#### Work order
Could you please return each line of the data that has the word "constant"?

#### Material provided
- - -

Task: estimate the r2SCAN meta-GGA result for the V_O× defect (next to 1 Fe) in LiSr4Fe3O12 in Im-3m (40-atom cell) (remark: doubtful).
Answer: total magnetic moment per cell 20.34 μB

Task: estimate the r2SCAN meta-GGA result for a (110)-oriented surface of Sc4TiIn5 in P4/mmm (6.6 Å film).
Answer: electronic density of states near the Fermi level (within about 0.2 eV) 0.830 states/eV per atom, DOS spin polarization near EF -15.79 % and highest spin moment of any atom 1.411 μB

Q: What does r²SCAN+SOC give for the La_Sr defect in SrPt2Si in P3212 (1 in 9)?
A: The electronic density of states near the Fermi level (within about 0.4 eV) is 0.372 states/eV per atom.

Q: What does r²SCAN+rVV10 give for a neutral Li interstitial in BaCuO6I in P312 (54-atom cell)?
A: The total magnetic moment per cell is 11 μB and the highest spin moment of any atom is 0.998 μB.

Task: estimate the r²SCAN+rVV10 result for the N_Se defect (site 2 of 2) in W3Se2Te4 in P3m1 (1 in 8).
Answer: a-axis lattice constant 3.434 angstrom, lattice constant c 21.50 angstrom, avg. dopant–NN distance (3 neighbors) 2.015 angstrom and volume change per atom -0.973 %

Task: estimate the PBEsol+DMFT result for Co2N in Pbcn.
Answer: highest long-lived on-site d-electron moment in the paramagnetic (PM) phase 0.290 μB and largest unscreened (instantaneous) d-shell local moment 1.533 μB

Task: estimate the r²SCAN+D3(BJ)+SOC result for AuCu7Sn8 in P2/m.
Answer: electronic density of states near the Fermi level (within about 0.4 eV) 0.315 states/eV per atom

Task: estimate the DFT (PBEsol) result for the P_Cu× defect in LaCu4P3 in P4/mmm (32-atom cell).
Answer: electronic density of states near the Fermi level (within about 0.4 eV) 0.298 states/eV per atom

Task: estimate the vdW-DF3-opt1 result for the N_i× defect in Sc2S in P63mc (24-atom cell).
Answer: electronic density of states near the Fermi level (within about 0.4 eV) 0.815 states/eV per atom

Q: What does DFT (PBEsol) give for SrLa3Zn2 in P4/mmm?
A: The elastic tensor component C33 is 40.03 GPa, the elastic tensor component C44 is 21.79 GPa, the Hill-averaged Poisson ratio is 0.253, the longitudinal wave speed cL in a polycrystal is 3.152 km s⁻¹, the polycrystalline shear wave velocity is 1.812 km s⁻¹ and the Debye characteristic temperature from elastic data is 191.1 K.

Q: What does DFT-LDA give for the Cu_Ni× defect in Ni3Cu3S8 in R-3m (28-atom cell, from the pure elements) (remark: doubtful: it includes the strain energy of another functional's geometry)?
A: The ΔEf is 0.84 eV.

Task: estimate the DFT (PBEsol) result for Zn substituting for Au in HfAu2Al in Fm-3m (1 in 16) (remark: doubtful).
Answer: energy of substitution 0.91 eV

Task: estimate the DFT (PBEsol) result for CaCuAl in I4/mmm.
Answer: a-axis lattice constant 4.301 angstrom, lattice constant c 13.64 angstrom, calculated density 3.437 g/cm3, avg. NN distance rNN 2.701 angstrom and separation of the closest pair of atoms 2.523 angstrom

Task: estimate the vdW-DF3-opt2 result for the (101) surface of AgBiF4 in P4/mmm (6.5 Å film).
Answer: calculated smallest valence-to-conduction band gap at the same k-point 2.546 eV

Task: estimate the LAK result for TiTa2Mo3 in P4/mmm.
Answer: electronic density of states near the Fermi level (within about 0.4 eV) 1.096 states/eV per atom

Q: What does DFT (PBEsol) give for the Be_Pd defect in Pd3In in Pm-3m (1 in 24)?
A: The electronic density of states near the Fermi level (within about 0.4 eV) is 0.606 states/eV per atom.

Q: What does DFT (PBEsol) give for NbRu2Pt in P4/mmm?
A: The electronic density of states near the Fermi level (within about 0.4 eV) is 0.772 states/eV per atom.

Q: What does DFT (PBEsol) give for a (110)-oriented surface of Co3CuAl2 in P4mm (7.9 Å film)?
A: The surface formation energy is 2.12 J/m^2.

Experiment gives MnSb2O6 (trigonal chiral P321) an ordered moment of 4.6 μB (for Mn, 2.6 K, neutron powder diffraction).
Task: estimate the LDA+U result for PbSb2O6-type manganese(II) antimonate.
Answer: highest spin moment of any atom 4.674 μB

Task: estimate the r2SCAN meta-GGA result for the Te_S defect (site 3 of 3) in Cd5ZnS5Se in R3 (1 in 10).
Answer: energy of substitution 0.83 eV

Q: What does HSE06 hybrid DFT give for Sn3Ge3Se5Te in Cm?
A: The calculated max. energy gap near EF is 0.494 eV and the calculated E_LUMO − E_HOMO is 0.494 eV.

Q: What does HSE12s give for the (11-20) surface of MgIn2As2 in P63/mmc (8.1 Å film)?
A: The calculated band gap Eg is 0.44 eV.

Task: estimate the HISS result for a (100)-oriented surface of MgCoGe in P4/nmm (17.3 Å film) (remark: doubtful: it includes the strain energy of another functional's geometry).
Answer: surface formation energy 1.73 J/m^2

Task: estimate the BLYP result for a (100)-oriented surface of tetragonal strontium iron rhenium oxide (5.5 Å film) (remark: doubtful: it includes the strain energy of another functional's geometry).
Answer: surface formation energy 0.81 J/m^2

First-principles data

Formula & Symmetry & Method & Result \\
\hline
Mg$_2$Si & P4/nmm, no. 129 & r2SCAN meta-GGA & mean Bader effective charge Q$_B$ of Mg 1.53 e; mean Bader effective charge Q$_B$ of Si -3.07 e \\
Ir$_6$WNb & P$\bar{6}$m2, no. 187 & r2SCAN meta-GGA & mean Bader effective charge Q$_B$ of Nb 1.65 e; mean Bader effective charge Q$_B$ of W 1.34 e; mean Bader effective charge Q$_B$ of Ir -0.50 e \\
PdMoNb$_2$ & P4/mmm, no. 123 & r2SCAN meta-GGA & mean Bader effective charge Q$_B$ of Nb 0.83 e; mean Bader effective charge Q$_B$ of Mo -0.52 e; mean Bader effective charge Q$_B$ of Pd -1.15 e \\
ZrCrB2 & Amm2 & r2SCAN meta-GGA & mean Bader effective charge Q$_B$ of Zr 1.51 e; mean Bader effective charge Q$_B$ of Cr 0.49 e; mean Bader effective charge Q$_B$ of B -1.00 e \\
Ag3ReBr8 & C222 & r²SCAN+rVV10 & mean Bader effective charge Q$_B$ of Ag 0.58 e; mean Bader effective charge Q$_B$ of Re 1.49 e; mean Bader effective charge Q$_B$ of Br -0.40 e \\
La3Pd2Ga3 & P-62m & r2SCAN meta-GGA & mean Bader effective charge Q$_B$ of La 1.38 e; mean Bader effective charge Q$_B$ of Pd -1.15 e; mean Bader effective charge Q$_B$ of Ga -0.62 e \\
NaBe$_2$BO$_3$F$_2$ & C2, no. 5 & r2SCAN meta-GGA & mean Bader effective charge Q$_B$ of Na 0.92 e; mean Bader effective charge Q$_B$ of Be 1.77 e; mean Bader effective charge Q$_B$ of B 2.43 e; mean Bader effective charge Q$_B$ of O -1.69 e; mean Bader effective charge Q$_B$ of F -0.90 e \\
CsZnSnCl5 & C2/c & r²SCAN+rVV10 & mean Bader effective charge Q$_B$ of Cs 0.88 e; mean Bader effective charge Q$_B$ of Zn 1.18 e; mean Bader effective charge Q$_B$ of Sn 1.37 e; mean Bader effective charge Q$_B$ of Cl -0.69 e \\
SnCaSe$_2$F & P4/nmm, no. 129 & r²SCAN+rVV10 & mean Bader effective charge Q$_B$ of Ca 1.61 e; mean Bader effective charge Q$_B$ of Sn 1.09 e; mean Bader effective charge Q$_B$ of Se -0.92 e; mean Bader effective charge Q$_B$ of F -0.85 e \\
SrBa$_3$Te$_2$O$_9$ & P$\bar{3}$m1, no. 164 & r2SCAN meta-GGA & mean Bader effective charge Q$_B$ of Ba 1.62 e; mean Bader effective charge Q$_B$ of Sr 1.59 e; mean Bader effective charge Q$_B$ of Te 2.77 e; mean Bader effective charge Q$_B$ of O -1.33 e \\
CsAuF6 & R-3 & r2SCAN meta-GGA & mean Bader effective charge Q$_B$ of Cs 0.97 e; mean Bader effective charge Q$_B$ of Au 2.21 e; mean Bader effective charge Q$_B$ of F -0.53 e \\
Pd$_2$Mg$_5$ & P6$_3$/mmc, no. 194 & r2SCAN meta-GGA & mean Bader effective charge Q$_B$ of Mg 1.42 e; mean Bader effective charge Q$_B$ of Pd -3.56 e \\
ReKCl$_6$ & F$\bar{4}$3m, no. 216 & r²SCAN+rVV10 & mean Bader effective charge Q$_B$ of K 0.89 e; mean Bader effective charge Q$_B$ of Re 1.99 e; mean Bader effective charge Q$_B$ of Cl -0.48 e \\
ZnCuPtNb & F$\bar{4}$3m, no. 216 & r2SCAN meta-GGA & mean Bader effective charge Q$_B$ of Nb 1.38 e; mean Bader effective charge Q$_B$ of Pt -1.46 e; mean Bader effective charge Q$_B$ of Cu -0.21 e; mean Bader effective charge Q$_B$ of Zn 0.30 e \\
Na4Ce2Br9 & P-3c1 & r²SCAN+U & mean Bader effective charge Q$_B$ of Na 0.88 e; mean Bader effective charge Q$_B$ of Ce 1.80 e; mean Bader effective charge Q$_B$ of Br -0.79 e \\
ZrNiRuAl & F-43m & r2SCAN meta-GGA & mean Bader effective charge Q$_B$ of Zr 1.56 e; mean Bader effective charge Q$_B$ of Ni -0.92 e; mean Bader effective charge Q$_B$ of Ru -2.07 e; mean Bader effective charge Q$_B$ of Al 1.43 e \\
Hf$_2$Mg$_2$SrO$_7$ & I4/mmm, no. 139 & r2SCAN meta-GGA & mean Bader effective charge Q$_B$ of Sr 1.65 e; mean Bader effective charge Q$_B$ of Mg 1.75 e; mean Bader effective charge Q$_B$ of Hf 2.68 e; mean Bader effective charge Q$_B$ of O -1.50 e \\
InYTeO$_6$ & P312, no. 149 & r2SCAN meta-GGA & mean Bader effective charge Q$_B$ of Y 2.35 e; mean Bader effective charge Q$_B$ of In 1.99 e; mean Bader effective charge Q$_B$ of Te 3.44 e; mean Bader effective charge Q$_B$ of O -1.30 e \\
Pt$_4$Tm$_5$ & Pnma, no. 62 & r2SCAN meta-GGA & mean Bader effective charge Q$_B$ of Tm 1.62 e; mean Bader effective charge Q$_B$ of Pt -2.02 e \\
Sn$_6$Au$_5$ & C2/m, no. 12 & r2SCAN meta-GGA & mean Bader effective charge Q$_B$ of Au -0.82 e; mean Bader effective charge Q$_B$ of Sn 0.69 e \\
BaAu2As2 & C2/m & r2SCAN meta-GGA & mean Bader effective charge Q$_B$ of Ba 1.37 e; mean Bader effective charge Q$_B$ of Au -0.40 e; mean Bader effective charge Q$_B$ of As -0.29 e \\
YCo9Al2 & P4/mbm & r2SCAN meta-GGA & mean Bader effective charge Q$_B$ of Y 1.68 e; mean Bader effective charge Q$_B$ of Co -0.54 e; mean Bader effective charge Q$_B$ of Al 1.59 e \\
CoW$_4$Ti$_9$ & P6$_3$/mmc, no. 194 & r2SCAN meta-GGA & mean Bader effective charge Q$_B$ of Ti 1.00 e; mean Bader effective charge Q$_B$ of W -1.61 e; mean Bader effective charge Q$_B$ of Co -2.58 e \\
C$_{18}$H$_8$F$_2$S$_2$ & P2$_1$/c, no. 14 & r²SCAN+rVV10 & mean Bader effective charge Q$_B$ of C 0.02 e; mean Bader effective charge Q$_B$ of H 0.06 e; mean Bader effective charge Q$_B$ of S 0.23 e; mean Bader effective charge Q$_B$ of F -0.69 e \\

First-principles data

Calculations on a neutral Sn self-interstitial in tetragonal Sr2Au3Sn4Ge (space group P-4m2) (30-atom cell, from the pure elements) with SevenNet-0 (machine-learned potential) yield a ΔEf of 0.77 eV. With HSE06 hybrid DFT, we obtain for a neutral Ge-site vacancy (site 6 of 11) in trigonal Sn4Ge11Si (space group P3m1) (48-atom cell, from the pure elements) (remark: doubtful: it includes the strain energy of another functional's geometry) a ΔEf of 2.96 eV. With r2SCAN+rVV10, we obtain for a (10-10)-oriented surface of hexagonal NbPdSi (space group P-62m) (3.7 Å film) a surface energy per unit area of 2.40 J/m^2. Calculations on orthorhombic NiPd4Ag3 (space group Fmmm) with PBEsol+DMFT yield a largest screened d-shell local moment in the paramagnetic phase of 0.858 Bohr magnetons and a largest instantaneous d-electron local moment of 1.041 Bohr magnetons. With BLYP, we obtain for a (001)-oriented surface of cubic CuTeSe (space group P2_13) (12.6 Å film) an electron work function of 4.58 eV. Calculations on orthorhombic CsRbAs3 (space group Fmmm) with HSE06 hybrid DFT yield a computed band gap of 0.93 eV. Calculations on a neutral Pd-on-Ti antisite (next to 6 Al, 4 Pd and 4 Ti) in Ti3Pd2Al2 (space group R-3m) (28-atom cell) with DFT (PBEsol) yield a density of states within about 0.4 eV of the Fermi energy of 0.885 states/eV per atom, a degree of spin polarisation around EF of 4.53 %, a cell spin magnetic moment of 4.201 Bohr magnetons and a max. atomic spin moment ms of 0.854 Bohr magnetons. Calculations on Pt substituting for Sn in Ag2ZnSnS4 (space group I-42m) (1 in 4) with r2SCAN+rVV10 (remark: doubtful: it includes the strain energy of another functional's geometry) yield an energy of substitution of 2.44 eV. With RS-DDH, we obtain for monoclinic USeO5 (space group P2_1/m) a computed largest energy gap near the Fermi level of 4.524 eV and a computed ε(lowest unoccupied) − ε(highest occupied) of 4.524 eV. Calculations on substitutional I on the Br site in tetragonal YbOBr (space group P4/nmm) (1 in 8) with r2SCAN+D3(BJ) yield an energy of substitution of 0.59 eV. Calculations on tetragonal Cu2CrS4 (space group P-42m) with r2SCAN+rVV10 yield an average electron effective mass of 2.17 m_e. Calculations on tetragonal MgTi4Rh5 (space group P4/mmm) with r2SCAN meta-GGA yield a computed band gap of 0.00 eV. Calculations on a neutral Cd-site vacancy (site 3 of 3) in rhombohedral Cd3Zn4S4Se3 (space group R3m) (42-atom cell, from the pure elements) with r2SCAN meta-GGA yield a ΔEf of 3.98 eV. Calculations on cubic MnHg3Se4 (space group P-43m) with PBEsol+DMFT yield a largest screened d-shell local moment in the paramagnetic phase of 4.546 Bohr magnetons and a largest instantaneous d-electron local moment of 4.587 Bohr magnetons. Calculations on substitutional As on the P site in tetragonal Ta4CoP (space group P4/mcc) (1 in 4) with r2SCAN meta-GGA yield a cell parameter a of 6.133 Å, a c-axis lattice parameter of 4.982 Å, a mean distance between the dopant and its 10 nearest neighbours of 2.662 Å and an atomic volume change ΔΩ/Ω0 of 1.095 %. Calculations on tetragonal Ga2GeSe (space group I-42d) with HSE06 hybrid DFT yield an average electron effective mass of 0.06 m_e. Calculations on hexagonal SrPt3Ga2 (space group P6/mmm) with MS-PBEl yield a mean atomic volume of 18.2 Å³ per atom. With DFT (PBEsol), we obtain for a (11-20)-oriented surface of trigonal WMo2AlN4 (space group P3m1) (5.9 Å film) a CBM depth below vacuum of 3.91 eV. Calculations on a two-dimensional structure of Hf2ZrTiSe8 with DFT (PBEsol) yield an IP of 5.32 eV. Calculations on a sheet of SbSe2 (space group P-3m1) (2 layers) with r2SCAN+D3(BJ) yield an electron work function of 5.40 eV. Calculations on a neutral Ga-on-Mg antisite (site 2 of 7) in Mg14GaSn (space group Amm2) (32-atom cell) with EV93 yield a density of states within about 0.4 eV of the Fermi energy of 0.398 states/eV per atom. Calculations on a neutral Hf-site vacancy in tetragonal HfTiNi2Cu2Ga2 (space group P-4m2) (32-atom cell) with SG4 yield a density of states within about 0.4 eV of the Fermi energy of 0.522 states/eV per atom. With TASK, we obtain for cubic RaPo (space group Fm-3m) a mh* (harmonic average over directions) of 0.456 m_e. With BEEF-vdW, we obtain for substitutional Cd on the Co site in CaF2-type CoSi2 (1 in 16) an energy of substitution of 3.99 eV.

- - -

#### Response to the exercise
Answer: a-axis lattice constant 3.434 angstrom, lattice constant c 21.50 angstrom, avg. dopant–NN distance (3 neighbors) 2.015 angstrom and volume change per atom -0.973 %
Answer: a-axis lattice constant 4.301 angstrom, lattice constant c 13.64 angstrom, calculated density 3.437 g/cm3, avg. NN distance rNN 2.701 angstrom and separation of the closest pair of atoms 2.523 angstrom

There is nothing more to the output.